Well D’mart is different:
- it is run by a value investor
- RKD knows what it is to create wealth for himself and has done it in the markets
- The IPO is small – it is just Rs. 1800 crores
- The number of friends of RKD who can write cheks for Rs. 180 crores is MUCH more than 10!!
- The valuation is high, it is backed by cash flow not just a pipe dream
- The competitors are similarly valued – or valued higher
- Remember in case of Reliance Power – Tata Power and NTPC were available cheaper
- Reliance Power was a money raising exercise
- D’Mart IPO is a market making exercise
- Most of the original shareholders may stick around a little longer and dilution will be slow
- There will be no huge selling pressure because the issue is likely to be oversubscribed at least 50 times if not 100
- None of RKD’s friends will be in a hurry to sell
- Most of the shareholders who get the shares will hold on for some time
- I like the business model where the
- Only the stags expecting an immediate gain on listing will sell
- there will be enough appetite for the listed share also if it lists around say 325.
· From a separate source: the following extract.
First-principles data

monoclinic Bi₃SbS₆ (P2₁/m), holes by r2SCAN + SOC (remark: The undoped crystal's own electrons and holes change the coefficient by 10 μV/K or more up to 10¹⁹ per cm³ at 900 K, and the second set's often at heavier doping and lower temperature too. Those values, of which some even have their sign reversed, hang on the gap, and on giving electrons and holes the same relaxation time. r2SCAN usually makes a gap too narrow. HSE06 gives these bands a gap of 1.19 eV) => thermoelectric power at 600 K and a carrier density of 1e+18 cm⁻³ 706 μV K⁻¹, thermoelectric power at 600 K and a carrier density of 1e+19 cm⁻³ 512 μV K⁻¹, thermoelectric power at 600 K and a carrier density of 1e+20 cm⁻³ 317 μV K⁻¹, thermoelectric power at 600 K and a carrier density of 1e+21 cm⁻³ 138 μV K⁻¹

- I will not pay a premium of 50 pe for a market where the winner takes all
- Amazon is a horrible competitor to fight against in any business
- D’Mart’s ability to attract and keep good top class talent is doubtful
- When the market goes down, the PE of this share could go down
- I expect to get 10% of the amount invested..to me it is not worth the trouble
It is surely not cheap if you consider a price of Rs. 320+ Rs. 180 premium. We are talking of a PE of 66? Its too high. However the owner of this share owning the vast majority of the share ENSURES that Value Destruction will not happen.